It was the start of my sixth grade year. My parents were deep in the throes of a war over career success. My mother had wanted to go to nurse anesthesia school and my father had said no. White male chauvinist men did that back then when America was great for them.
My mother now seemed subconsciously hell bent on ensuring my father could not have a successful career either. To that end she’d laid down the ultimatum, “you can have a career or a family, not both.” According to her version of the story, dad would come home from work, have supper with the family, help us get to bed, and then head back to work. Supposedly this happened most every night. He never concurred.
Nonetheless, he chose us and in essence ended his career. He was still employed, mind you, but he was now in the “lackey" role mom wanted so that he’d be off at 5 and home for the evening as required to save the family.
Mother hadn’t fully calculated the cost of what she was asking. I was a kid and didn’t know how big the CEO-to-grunt salary switch actually was, but I did know that we had money before and now we didn’t. Honestly, I didn’t care all that much until dad set a budget for clothing for the coming school year.
When we had arrived from a small town in Central Texas to the suburbs of Portland, Oregon, just in time for school the previous year, we’d been fish out of water (yawl for sure know what I mean). On top of a distinct twang, I sported buckets of brylcreem, something pretty normal back home but which led to beads of water forming on my head out there. It had taken most of the year to make friends and find acceptance.
And now, I was about to become a proxy in the war.
Mom had determined that dad was setting such a small clothing budget just to make a point. So she schemed a counterpoint; she’d be making our clothes that year. In response to our loud wailing she instructed us to see our father and he sent us back to her. He informed us he had never said for her to make our clothes. But she was, and I didn’t see any denim when she came home from the fabric store.

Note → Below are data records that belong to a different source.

DFT results

Q: What does TASK give for KMgAgTe2 (space group I-4m2)?
A: The calculated electronic band gap is 3.10 eV.

Q: What does LDA give for Zr₂Pt₂GaSb (space group I4̄2d) (1 GPa)?
A: The calculated electronic band gap is 1.07 eV.

Q: What does r2SCAN give for InGa6AlN8 (space group P-42m)?
A: The calculated electronic band gap is 1.97 eV.

Task: estimate the HSE06 result for Mg₂Zr₂Al (space group I4/mmm).
Answer: calculated electronic band gap 0.00 eV

Q: What does HSE06 give for Cs₃Au₂I (space group Immm) (uniaxial strain ε = -3% along [001])?
A: The calculated electronic band gap is 3.27 eV.

Q: What does PBEsol0 give for CsPN2 (space group Fd-3m)?
A: The calculated electronic band gap is 4.99 eV.

Q: What does PBEsol give for Rb₂PdC₂ (space group P3̄m1) (with the lattice vectors of K₂PdC₂)?
A: The calculated electronic band gap is 1.66 eV.
When Rb2PdC2 (P-3m1) is measured, the optical gap is 2.77 eV (at the absorption edge's inflection point, at an unstated temperature, by diffuse reflectance, on a powder).

Q: What does PBEsol give for V₅Ag (space group Cmmm)?
A: The calculated electronic band gap is 0.00 eV.

Task: estimate the GW (G₀W₀@HSE06) result for ordered K₀.₅Na₀.₅CaClBr₂ (space group Amm2).
Answer: calculated electronic band gap 7.23 eV

Q: What does r2SCAN give for potassium tetrachlorozincate (K₂ZnCl₄) (space group I4/mmm) (with the lattice vectors of Rb₂ZnCl₄)?
A: The calculated electronic band gap is 3.85 eV.

Task: estimate the HSE06 result for InMnSn (space group P4/nmm).
Answer: calculated electronic band gap 0.00 eV

Q: What does DSH give for germanium carbide (GeC) (space group P4₂/mnm)?
A: The calculated electronic band gap is 3.23 eV.

Task: estimate the LDA result for Ti₄Mo₃Rh (space group Pmmm).
Answer: calculated electronic band gap 0.00 eV

Task: estimate the HSE06 result for Zn₃S₂Te (space group I4̄m2).
Answer: calculated electronic band gap 2.12 eV

Task: estimate the HSE06 result for ordered Sr₀.₇₅Ca₀.₂₅S (space group P4/mmm).
Answer: calculated electronic band gap 3.44 eV

Q: What does r2SCAN+SOC give for ordered W₀.₂₅Mo₀.₇₅S₁.₅Te₀.₅ (space group P3m1) ((0001) plane strained biaxially by +2.4%) (remark: doubtful: the gap is so narrow that the bands may be crossed or inverted)?
A: The calculated electronic band gap is 0.14 eV.

Q: What does PBEsol give for B2 rhodium aluminide (space group Pm3̄m) (-3% (110) biaxial strain, out-of-plane dimension fixed)?
A: The calculated electronic band gap is 0.00 eV.

Task: estimate the HSE06 result for Sr₂TiPbO₆ (space group Fm3̄m).
Answer: calculated electronic band gap 3.42 eV

Task: estimate the r2SCAN+D3(BJ) result for indium monotelluride (InTe) (space group R3m).
Answer: calculated electronic band gap 0.75 eV
As measured, InTe (tetragonal TlSe-type, I4/mcm) has a band gap of 0.4 eV (77 K, scanning tunnelling spectroscopy).

Task: estimate the HSE06 result for zinc blende ZnS (space group F4̄3m).
Answer: calculated electronic band gap 3.39 eV
Experiment gives it a band gap of 3.68 eV (cubic, 298 K).

Task: estimate the RS-DDH result for K2Rb2SeTe (space group R3m).
Answer: calculated electronic band gap 3.68 eV

Task: estimate the HSE12s+SOC result for Zr2CuAs4 (space group P-4m2).
Answer: calculated electronic band gap 0.00 eV

Task: estimate the r2SCAN0 result for α-zinc pyrovanadate ((001) plane strained biaxially by +3%).
Answer: calculated electronic band gap 5.17 eV

Q: What does LDA (VWN) give for ordered K₀.₅Na₀.₅SnBi (space group P4mm)?
A: The calculated electronic band gap is 0.00 eV.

Mom measured all of us, bought some patterns and disappeared for a few days. In fairness, she was a pretty good seamstress and had made many of my sister's clothes through the years even though buying them had always been an option. But apart from perhaps a pair of pajamas or two, my clothes had come from the store.
My sisters fared well. There were new dresses, flare-legged pants suits, and disturbingly brightly clashing fabrics … everything a girl in the 70s might hope for.
But then it was my turn. There were a couple of shirts that would have been nice if I’d been my grandfather but no sixth grade boy could have emerged unscarred from what was handed to me next. My “blue jeans” were made out of navy blue, double-knit fabric. If that weren’t enough torture, the zipper in the front was an invisible one with a dangling pull. I was horrified.
And then, I foolishly joined the war by announcing I would not be wearing them.
The nuclear arsenal had been activated and it was pointed at me. I WOULD be wearing them and would do so the next evening to the back-to-school welcoming event. I looked at dad. He looked at the nuclear arsenal. I donned the polyester pants and headed for my demise.
By the time the program was over, thankfully darkness had set in and no one could see what I was wearing. As sixth grade boys are prone to do, my friends chased one another through the playground and parking lot. I still do not know why – perhaps it was simply divine intervention – I stumbled and landed on one knee. The polyester rolled up around a most beautiful hole in my “jeans.”
To this day I’m accused of intentionally skinning my knee that night. That’s not true. But Lord knows, that’s only because I hadn’t thought of it.